Monday, March 8, 2010

How useful are games in teaching Math?

I have been thinking about this question for a while and the answer depends a lot on the type of games we are talking about. There are cross-number puzzles, ciphers to decode pun-ish riddles, drill and practice games, role-playing games, etc.

It may be that "game" is a organizer for "play" which is really a state of engagement. Students can engage in a game for hours, puzzling out the rules and feeling accomplishment.

I wish that I could be at Maria Andersen's presentation - Playing to Learn Math.

Does our view of Math education allow us to imagine a time when a robot could do a better job of much of our teaching, as the Koreans and Japanese are working on?

This week my daughter, who is studying Math at UW and is currently in a graph theory course, was reminded of a set of games that she played as a youngster - expressly designed to introduce colouring problems in an engaging way. They are MS-DOS based and I have got them to run enough to recognize the screens, but not really to enjoy.

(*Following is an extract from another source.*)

Approximate values from a learned model for real and hypothetical materials (not first-principles results).

When GaSnBiTe (gallium tin bismuth telluride) (space group R3m, rhombohedral) is calculated with ML-r²SCAN, the mean linear CTE at 300 K is 7.8 10⁻⁶/K.

When InHf4N4 (space group I4/m) is calculated with ML-r2SCAN, quasi-harmonic to first order, the r2SCAN-calculated average linear thermal expansivity at T = 300 K is 6.8 10⁻⁶/K.

We ran ML-r2SCAN+rVV10, quasi-harmonic to first order on germanium(II) sulfide (GeS) (space group R3m, rhombohedral) and found that its r2SCAN-calculated average linear thermal expansivity at T = 300 K is 12.6 10⁻⁶/K.

When intermetallic Ga₁₅NiPd₂ (space group P3̄m1, trigonal) is calculated with ML-r²SCAN, the mean linear CTE at 300 K is 18.2 10⁻⁶/K.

When I am trying to get Sketchpad or Flash to produce a certain figure or interaction, I can enter an engaged state that social psychologists refer to as "Flow", which I find enjoyable.

Keith Devlin would like a couple of hundred million dollars to develop a MMP game that would allow players to construct math learning. I admit to being a tad skeptical, but what would such an environment be worth?

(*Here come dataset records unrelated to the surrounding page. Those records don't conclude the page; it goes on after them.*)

A fitted model's guesses (not simulated directly).

ML-r2SCAN meta-GGA predicts that TcFe8 [Fmmm] has a bulk modulus of 179 GPa.

an ML model of a dielectric-dependent hybrid + spin-orbit coupling predicts that a β-Al1.25Ga0.75O3/β-Al0.5In0.25Ga1.25O3 heterostructure, pseudomorphic on β-Al0.25In0.25Ga1.5O3(−201) (remark: this method failed a lab check) has a conduction band offset of the second layer with respect to the first layer of -0.7 eV.

ML-r2SCAN meta-GGA gives DyBO3 [P21/m] an isotropic average of the lattice thermal conductivity tensor at room temperature without isotopic disorder (phonon Boltzmann equation, r2SCAN meta-GGA) of 5 W/(m K).

ML-DFT (PBEsol) gives Hf2CuGe(110) [Amm2] a workfunction of 4.3 eV.

an ML model of the study of adsorption in HSE06+D4 (starting from r²SCAN+rVV10's structures) predicts that YW3B(100) [Pm-3m] has a HSE06-D4 Ead of S of -3.8 eV.

ML-DFT (PBEsol) predicts that Sr6Lu2Al4O15(101) [C2] has a γ_surf of 1.3 J/m^2.

ML-r²SCAN+rVV10 with HSE06 band edges predicts that a rhombohedral Sr2NBr (0001)/rhombohedral CuInO2 (01-12) junction has a valence band offset of the film with respect to the substrate of -0.4 eV.

an ML model of a dielectric-dependent hybrid + spin-orbit coupling predicts that a BaHf0.75Ti0.25O3/BiAlO3 heterostructure, pseudomorphic on BaSnO3(001) (remark: this method failed a lab check) has a valence band offset of the first layer with respect to the second layer of -0.7 eV.

ML-r²SCAN+rVV10 predicts that 1L-GeS/WSi2 (110) has an energy per unit area to separate the interface into unrelaxed slabs of 1.6 J/m^2.

ML-HSE06 + spin-orbit coupling gives AlAs0.1875P0.8125/In0.5Al0.5As0.0625P0.9375 on In0.125Ga0.875As(001) (remark: this method failed a lab check) a valence band offset of the first layer with respect to the second layer of 0.0 eV.

ML-r²SCAN+rVV10 gives Se-Te-Ge glass (39 at.% Te and 4 at.% Ge, balance Se) (remark: a learned potential made the glass) a ρ of 5.0 g/cm^3.

ML-HSE06 hybrid DFT gives Ba3LaInS6 [R-3c] a predicted band gap Eg of 3.3 eV.

ML-r²SCAN+rVV10 gives Sc2Ga2TeRuS9 [P4/mmm] a formation energy of -1.0 eV per atom.

ML-r2SCAN meta-GGA predicts that Ti3W2B4 [Immm] has a predicted band gap Eg of 0.0 eV.

ML-r2SCAN meta-GGA predicts that W3Ba on SiO2 (remark: a learned potential made the glass) has a work per unit area to separate the interface without relaxation of 2.0 J/m^2.

ML-r²SCAN+rVV10 predicts that tetragonal Cr5B3 (101) covered by body-centered cubic Nb (111), fit 3 (remark: this method failed a lab check) has a work of separation of 5.2 J/m^2.

ML-HSE06 hybrid DFT predicts that Zr4Si2BN9 [Cmc21] has an optical permittivity ε_opt of 7.1.

ML-r²SCAN+rVV10 gives the CuF(OH) bilayer (remark: this method failed a lab check) a work of separation of 0.86 J/m^2.

ML-r²SCAN+rVV10 predicts that the Nb3SiTe6 bilayer (remark: this method failed a lab check) has a work of separation of 0.36 J/m^2.

ML-HSE06 + spin-orbit coupling predicts that In0.8125Ga0.1875As0.5625P0.4375/AlAs0.5625Sb0.4375 on GaAs(001) (remark: this method failed a lab check) has a conduction band offset of the second layer with respect to the first layer of 0.4 eV.

ML-HSE06 + spin-orbit coupling gives In0.4375Ga0.5625As/In0.25Al0.75As0.25P0.75 on AlP0.875Sb0.125(001) (remark: this method failed a lab check) a conduction band offset of the second layer with respect to the first layer of 0.2 eV.

ML-r²SCAN+rVV10 with HSE06 band edges predicts that a Ti (0001)/ZnGa2O4 (001) stack has a Schottky barrier to the conduction band of 0.3 eV.

ML-r2SCAN meta-GGA predicts that Sb2As2Te3 [R-3m] has a predicted band gap Eg of 0.0 eV.

ML-r2SCAN meta-GGA predicts that a neutral Mg vacancy in Mg6PdCu [I4/mmm] (Mg-rich) has a formation energy E_f of 0.7 eV.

What role have games and play had in your Mathematical development?

1 comment:

Sue VanHattum said...

I loved codes and ciphers when I was young. Those were the first 'grownup' books I took out of the library.

Then I found logic puzzles. Loved those, too.

Math has always felt like fun and games for me. (Except when it hasn't, and then I didn't think I liked math.)

I don't know if what I like falls exactly within the definition of games, but it's close.

Math is (good) hard work, and I don't think people put themselves into it thoroughly if they're not enjoying it.